§ **QUESTIONS**
**A)** Leaving governments aside, which organizations are named in the text on the removal of an app in Russia? List all of them.
**B)** Does each of these statements agree with the text on the removal of an app in Russia: (i) the New York Times reported that Apple alone removed the app; (ii) Android users will be able to get around the ban; (iii) Apple contributes to user security by keeping absolute control over the App Store? Answer yes or no for each and quote the deciding words.
─── STUDY TEXT ───
BREAKING: Apple wields monopoly power to remove democracy app in Russia
Today, the New York Times reported that Apple and Google removed an app from their Russian app stores under pressure from the Russian government.
This is our statement on the news, which can be attributed to Evan Greer (she/her), Director, Fight for the Future:
“Today’s news makes crystal clear: Apple’s restrictive and authoritarian app store policies are a human rights catastrophe. As long as Apple maintains a stranglehold over what software millions of people can and can’t run on devices that they own, the App Store will continue to be a convenient choke point for government censorship and crackdowns on dissent.
While Android users will be able to circumvent this ban through sideloading their phones, iPhone users have no such recourse. Apple’s authoritarian app store policies make it easy for autocratic regimes to pull the plug on democratic initiatives. And by maintaining its absolute control over the App Store, Apple willfully puts its employees in harm’s way in these countries so it can continue squeezing app developers and consumers while contributing nothing to user security or experience.
─── GIVEN MATERIAL ───
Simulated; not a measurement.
{"material": "amorphous SiO₂/largely crystalline HfO₂ with an oxide layer of 50% Ga and 50% Mo", "family": "dipole layers between amorphous silica and largely crystalline hafnia", "design": {"dopant": "Ga", "codopant": "Mo", "share": 50}, "added_cations_1e14_per_cm2": {"Ga": 3.63, "Mo": 3.63}, "method": "Learned potentials made this structure. NEP89 quenched the two films, and PET-MAD relaxed them, and then, with every mass set to 25 u, melted the middle of the stack at 5000 K, held it at 3200 K for 4.5 ps, cooled it to 1400 K in 9 ps and then to 100 K, and relaxed it. r²SCAN at 500 eV (PAW, Γ point, dipole correction) then relaxed it for up to 12 steps, towards 0.12 eV/Å. Atoms tagged 0 stayed where the potentials put them, and those tagged 2 moved as one body. The undoped stacks' and crystalline oxides' values were calculated beforehand in the DFT code, with the same PAW files. A threshold shift is the vacuum step of a blank, which is the same stack with a layer of HfO₂, less this stack's.", "check_against_measurements": "This method missed its check: for six elements, differences between mean shifts were 0.32 V off, where 0.25 was allowed and predicting no change gives 0.44. That supports a large change's direction, and not its size. The other quantities are unchecked. No measured shift was compared for Ga. No measured shift was compared for Mo.", "limits": "There is no silicon channel, gate metal or fixed charge, and the layer was put at the interface by hand. The potentials have no explicit long-range electrostatics. PET-MAD's energies favour large dipoles more than r²SCAN's do, so it probably exaggerates differences between layers. The slab's free faces can set its gap. The melt's height is fixed by an assumed volume for each oxide, which the added thickness mostly repeats.", "note": "This is one small glass. Its step scatters from glass to glass by 0.6 to 1.2 V, depending on the layer, so only the mean of many is a prediction. A state's shares are as the DFT code divides it among the atoms, and another division would give other shares.", "zero_of_the_shifts": "The blank only adds HfO₂ to HfO₂, which should shift nothing, yet its vacuum step lies 0.26 ± 0.05 V from that of the stack with no layer, for an unknown cause. So the zero of these shifts is unsure by about that much, and those from the blank were mostly more negative than the measured ones.", "threshold_shift_of_all_cells_V": {"mean": -0.004, "standard_error": 0.075, "cells": 128, "mean_from_the_stack_with_no_layer": 0.261}, "r2SCAN": {"vacuum_step_hafnia_less_silica_eV": -1.932, "slab_gap_eV": 1.872, "highest_filled_state_shares": {"O": 0.95, "Si": 0.01, "Hf": 0.03, "Ga": 0.0, "Mo": 0.0}, "lowest_empty_state_shares": {"O": 0.38, "Si": 0.0, "Hf": 0.04, "Ga": 0.0, "Mo": 0.58}, "threshold_shift_V": 0.306, "largest_force_left_eV_per_angstrom": 0.116, "dopants": {"Ga": {"effective_coordination_number": 4.01, "oxygen_bond_angstrom": 1.861, "share_of_its_oxygens_on_Si": 0.67, "share_of_its_oxygens_on_Hf": 0.13}, "Mo": {"effective_coordination_number": 4.46, "oxygen_bond_angstrom": 1.827, "share_of_its_oxygens_on_Si": 0.21, "share_of_its_oxygens_on_Hf": 0.42}}, "Si_O_Si_bridges": 39, "oxygens_on_one_Si": 18, "O_O_bonds": 0}, "structure_from_the_learned_potentials": {"cell_angstrom": [10.5, 10.5, 30.0], "elements": "O O O Si O Si Si Si O O O O O O Si O Si Si O O O O O O Si O Si O O Si Si Si O Si O O O Si Si O O O O O O O O Si O O O Si O Si O O O O O O Si O Si O Si O Si O Si O Si O O O O O O O Hf O O O O O O Hf Hf Hf O Hf O Hf O O Hf O O O O O O O O O O Hf O O Hf O O O O Hf O Hf Hf O O O O Hf O Hf O O Hf O O O Hf Hf O O Hf Hf Hf Hf O Hf Hf O O Hf O O Ga O O O O O O O Mo Ga Mo O Ga O O O Mo O O O O Mo Ga O", "tags": "10100011111111100111100011000101010111110011101110101110000000100111000011211211212212221111122212121121122211221111222221211221111121222221222111111111111111111111111111", "positions_angstrom": [[6.359, 7.307, 11.478], [4.009, 0.845, 5.908], [1.207, 3.174, 11.827], [4.506, 9.771, 6.023], [3.148, 3.468, 6.376], [2.521, 4.906, 6.972], [3.609, 5.078, 9.928], [8.852, 1.717, 9.982], [6.103, 10.254, 12.368], [9.92, 4.919, 11.033], [9.349, 3.297, 13.14], [8.247, 8.861, 15.48], [0.967, 7.73, 12.234], [3.567, 8.335, 11.933], [4.166, 2.905, 16.194], [4.399, 2.02, 8.268], [7.486, 9.611, 6.215], [3.859, 2.085, 9.863], [4.111, 1.523, 17.057], [2.515, 1.25, 10.327], [7.753, 0.661, 10.539], [7.993, 0.663, 6.073], [10.472, 0.589, 6.458], [8.596, 8.468, 5.8], [6.195, 0.457, 10.888], [7.671, 5.783, 9.878], [9.773, 7.464, 6.356], [3.448, 8.718, 5.312], [9.188, 4.302, 8.486], [1.279, 1.619, 11.362], [3.411, 1.947, 6.971], [8.724, 4.585, 9.991], [0.634, 7.739, 5.467], [0.024, 4.151, 12.346], [2.069, 1.305, 7.629], [0.304, 9.282, 16.165], [1.576, 0.803, 12.73], [9.877, 8.051, 12.041], [2.289, 7.601, 11.249], [8.188, 3.127, 10.45], [2.666, 6.396, 6.264], [0.243, 10.16, 8.853], [9.635, 8.283, 10.447], [3.367, 3.545, 10.294], [2.706, 6.069, 10.837], [9.349, 5.873, 6.283], [5.641, 9.793, 9.933], [9.256, 9.208, 16.665], [1.682, 8.18, 9.818], [8.902, 1.745, 8.352], [5.18, 1.693, 10.735], [9.834, 4.478, 6.997], [5.171, 5.271, 10.24], [9.111, 2.256, 14.357], [10.289, 1.412, 10.684], [1.863, 9.152, 7.152], [10.144, 7.732, 7.933], [6.03, 9.548, 5.442], [9.42, 3.087, 6.192], [0.948, 4.583, 7.146], [9.185, 1.55, 6.751], [3.348, 5.159, 8.329], [6.236, 6.463, 10.148], [7.209, 9.273, 7.777], [2.166, 7.961, 6.038], [5.772, 3.207, 16.008], [0.197, 8.558, 9.247], [8.123, 2.25, 18.668], [1.078, 0.036, 7.514], [4.611, 9.432, 7.621], [5.838, 8.989, 8.575], [5.655, 7.423, 8.964], [8.65, 6.477, 19.925], [3.01, 0.834, 20.703], [1.583, 4.342, 24.636], [0.444, 0.849, 20.922], [0.454, 9.449, 19.03], [4.022, 0.833, 24.686], [7.115, 3.566, 17.41], [9.011, 4.443, 17.695], [1.618, 2.595, 22.679], [2.411, 8.044, 17.13], [1.582, 0.842, 24.632], [6.834, 7.836, 24.636], [2.859, 10.054, 18.525], [5.459, 4.336, 23.162], [0.211, 4.338, 23.16], [8.128, 6.085, 24.26], [3.046, 2.68, 19.061], [6.779, 5.895, 20.493], [9.332, 7.888, 17.677], [9.69, 4.642, 19.555], [0.849, 4.327, 16.343], [4.024, 4.335, 24.686], [5.459, 0.834, 23.163], [9.272, 0.838, 24.688], [5.757, 10.025, 18.874], [1.62, 9.586, 22.678], [9.797, 6.759, 15.2], [9.275, 4.337, 24.686], [0.131, 2.727, 19.086], [8.147, 0.806, 20.708], [9.591, 2.59, 22.87], [0.946, 1.043, 17.37], [3.322, 6.08, 18.807], [8.126, 9.585, 24.262], [9.596, 9.59, 22.872], [4.343, 2.585, 22.873], [6.696, 9.677, 20.516], [2.968, 4.454, 20.764], [6.869, 6.087, 22.677], [9.594, 6.087, 22.867], [0.43, 7.88, 21.031], [4.265, 4.273, 19.166], [5.576, 4.309, 20.998], [9.557, 0.804, 19.302], [8.125, 2.587, 24.263], [4.344, 9.584, 22.87], [6.87, 9.581, 22.679], [6.834, 4.339, 24.633], [1.584, 7.836, 24.63], [4.347, 0.952, 18.962], [1.62, 6.084, 22.674], [6.982, 2.483, 20.519], [8.909, 6.806, 12.664], [4.344, 6.084, 22.87], [0.208, 0.84, 23.163], [6.29, 5.135, 18.617], [2.978, 7.985, 20.709], [0.498, 4.329, 21.065], [1.954, 9.656, 20.54], [1.766, 2.607, 20.568], [9.276, 7.835, 24.682], [5.623, 0.924, 21.027], [0.211, 7.836, 23.158], [5.462, 7.834, 23.163], [2.875, 6.084, 24.258], [2.874, 2.586, 24.261], [4.024, 7.834, 24.686], [2.061, 6.253, 20.568], [2.876, 9.583, 24.26], [6.868, 2.585, 22.68], [6.831, 0.835, 24.633], [10.307, 2.891, 16.902], [6.664, 8.338, 13.817], [5.686, 2.66, 18.896], [7.68, 9.929, 13.522], [2.542, 10.484, 15.447], [8.57, 2.924, 15.785], [2.522, 6.159, 15.307], [9.298, 9.256, 12.93], [8.115, 1.089, 13.988], [8.91, 10.496, 17.547], [0.698, 5.169, 13.344], [8.232, 7.147, 14.355], [0.78, 5.603, 15.05], [3.333, 6.498, 16.876], [8.596, 8.995, 20.002], [1.929, 1.532, 14.334], [3.768, 4.308, 17.074], [7.291, 5.835, 14.812], [6.034, 7.753, 20.901], [1.814, 10.018, 16.953], [3.18, 2.716, 14.909], [4.885, 6.965, 16.472], [0.145, 1.904, 14.98], [8.126, 4.185, 20.702], [9.859, 7.861, 19.423], [5.34, 8.456, 12.376], [0.526, 6.246, 19.14]]}, "structure_after_r2SCAN": {"cell_angstrom": [10.5, 10.5, 30.0], "elements": "O O O Si O Si Si Si O O O O O O Si O Si Si O O O O O O Si O Si O O Si Si Si O Si O O O Si Si O O O O O O O O Si O O O Si O Si O O O O O O Si O Si O Si O Si O Si O Si O O O O O O O Hf O O O O O O Hf Hf Hf O Hf O Hf O O Hf O O O O O O O O O O Hf O O Hf O O O O Hf O Hf Hf O O O O Hf O Hf O O Hf O O O Hf Hf O O Hf Hf Hf Hf O Hf Hf O O Hf O O Ga O O O O O O O Mo Ga Mo O Ga O O O Mo O O O O Mo Ga O", "tags": "10100011111111100111100011000101010111110011101110101110000000100111000011211211212212221111122212121121122211221111222221211221111121222221222111111111111111111111111111", "positions_angstrom": [[6.372, 7.369, 11.46], [4.009, 0.845, 5.908], [1.155, 3.247, 11.807], [4.506, 9.771, 6.023], [3.148, 3.468, 6.376], [2.521, 4.906, 6.972], [3.575, 5.098, 9.936], [8.841, 1.744, 9.974], [6.094, 10.294, 12.375], [9.92, 5.023, 10.969], [9.257, 3.503, 13.062], [8.135, 9.192, 15.355], [0.925, 7.764, 12.232], [3.544, 8.32, 11.921], [4.035, 3.264, 16.096], [4.399, 2.02, 8.268], [7.486, 9.611, 6.215], [3.851, 2.1, 9.856], [3.932, 1.904, 16.99], [2.492, 1.289, 10.324], [7.745, 0.691, 10.542], [7.993, 0.663, 6.073], [10.472, 0.589, 6.458], [8.596, 8.468, 5.8], [6.192, 0.477, 10.882], [7.624, 5.778, 9.864], [9.773, 7.464, 6.356], [3.448, 8.718, 5.312], [9.188, 4.302, 8.486], [1.252, 1.69, 11.338], [3.411, 1.947, 6.971], [8.709, 4.616, 9.972], [0.634, 7.739, 5.467], [-0.002, 4.275, 12.298], [2.069, 1.305, 7.629], [0.146, 9.73, 16.058], [1.54, 0.918, 12.736], [9.829, 8.061, 12.02], [2.25, 7.603, 11.244], [8.194, 3.159, 10.453], [2.666, 6.396, 6.264], [0.243, 10.16, 8.853], [9.604, 8.288, 10.429], [3.366, 3.559, 10.297], [2.629, 6.062, 10.831], [9.349, 5.873, 6.283], [5.648, 9.799, 9.938], [9.107, 9.609, 16.554], [1.663, 8.189, 9.817], [8.902, 1.745, 8.352], [5.164, 1.702, 10.736], [9.834, 4.478, 6.997], [5.117, 5.329, 10.304], [9.039, 2.478, 14.293], [10.276, 1.441, 10.669], [1.863, 9.152, 7.152], [10.144, 7.732, 7.933], [6.03, 9.548, 5.442], [9.42, 3.087, 6.192], [0.948, 4.583, 7.146], [9.185, 1.55, 6.751], [3.348, 5.159, 8.329], [6.214, 6.482, 10.161], [7.209, 9.273, 7.777], [2.166, 7.961, 6.038], [5.642, 3.524, 15.891], [0.182, 8.563, 9.24], [7.942, 2.72, 18.639], [1.078, 0.036, 7.514], [4.611, 9.432, 7.621], [5.838, 8.989, 8.575], [5.655, 7.423, 8.964], [8.387, 6.859, 19.78], [2.743, 1.228, 20.632], [1.294, 4.738, 24.53], [0.176, 1.235, 20.818], [0.232, 9.817, 18.939], [3.733, 1.229, 24.58], [6.958, 3.98, 17.274], [8.859, 4.827, 17.538], [1.33, 2.992, 22.574], [2.227, 8.421, 17.026], [1.293, 1.238, 24.527], [6.546, 8.233, 24.531], [2.674, 10.397, 18.484], [5.171, 4.732, 23.057], [-0.077, 4.735, 23.055], [7.839, 6.481, 24.155], [2.838, 3.054, 18.972], [6.536, 6.295, 20.384], [9.152, 8.283, 17.547], [9.407, 5.0, 19.448], [0.797, 4.75, 16.304], [3.736, 4.731, 24.581], [5.171, 1.23, 23.058], [8.984, 1.234, 24.583], [5.559, 10.416, 18.76], [1.332, 9.983, 22.573], [9.842, 7.15, 15.124], [8.987, 4.733, 24.58], [-0.052, 3.128, 18.976], [7.893, 1.186, 20.598], [9.302, 2.986, 22.765], [0.813, 1.433, 17.319], [3.053, 6.43, 18.701], [7.837, 9.981, 24.156], [9.307, 9.986, 22.767], [4.054, 2.981, 22.767], [6.464, 10.051, 20.408], [2.706, 4.827, 20.664], [6.581, 6.484, 22.572], [9.305, 6.484, 22.762], [0.138, 8.26, 20.938], [4.041, 4.644, 19.062], [5.311, 4.71, 20.886], [9.316, 1.214, 19.197], [7.836, 2.983, 24.158], [4.056, 9.98, 22.765], [6.582, 9.978, 22.574], [6.546, 4.735, 24.528], [1.295, 8.232, 24.524], [4.142, 1.329, 18.886], [1.332, 6.48, 22.568], [6.733, 2.882, 20.426], [8.875, 6.81, 12.668], [4.056, 6.481, 22.765], [-0.08, 1.237, 23.057], [6.104, 5.509, 18.511], [2.693, 8.345, 20.638], [0.229, 4.742, 20.955], [1.702, 10.041, 20.454], [1.534, 3.002, 20.462], [8.987, 8.231, 24.577], [5.363, 1.318, 20.913], [-0.077, 8.232, 23.052], [5.174, 8.23, 23.058], [2.587, 6.48, 24.153], [2.586, 2.983, 24.156], [3.736, 8.23, 24.581], [1.782, 6.611, 20.467], [2.587, 9.98, 24.155], [6.579, 2.982, 22.575], [6.543, 1.232, 24.528], [10.236, 3.301, 16.787], [6.626, 8.352, 13.794], [5.482, 3.046, 18.793], [7.659, 10.04, 13.555], [2.453, 10.836, 15.412], [8.474, 3.164, 15.699], [2.496, 6.548, 15.167], [9.204, 9.245, 12.904], [8.155, 1.228, 13.913], [8.722, 10.898, 17.429], [0.717, 5.254, 13.306], [8.199, 7.302, 14.325], [0.76, 5.951, 14.923], [3.184, 6.898, 16.788], [8.336, 9.364, 19.855], [1.857, 1.838, 14.246], [3.658, 4.673, 16.969], [7.398, 5.979, 14.993], [5.779, 8.145, 20.807], [1.661, 10.401, 16.886], [3.066, 3.061, 14.806], [4.751, 7.402, 16.502], [0.102, 2.255, 14.912], [7.868, 4.592, 20.651], [9.636, 8.235, 19.301], [5.318, 8.492, 12.34], [0.251, 6.628, 19.029]]}, "run_times": ["melt and quench of 2 cells with the learned potential PET-MAD, 64 runs (170 atoms): 2,516 to 6,238 s each on 4 vCPUs (AMD EPYC, Intel Xeon).", "r²SCAN relaxation, 128 runs (170 atoms): 104 to 777 s each on 16 vCPUs (AMD EPYC, Intel Xeon).", "HSE06 single point, 4 runs (170 atoms): 717 to 987 s each on 16 vCPUs (AMD EPYC, Intel Xeon)."]}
───
§ **TASK-BY-TASK OUTPUTS**
**A)**
- Apple
- New York Times
- Google
- Fight for the Future

**B)**
(i) No: "Apple and Google removed an app from their Russian app stores"
(ii) Yes: "Android users will be able to circumvent this ban through sideloading their phones"
(iii) No: "contributing nothing to user security or experience"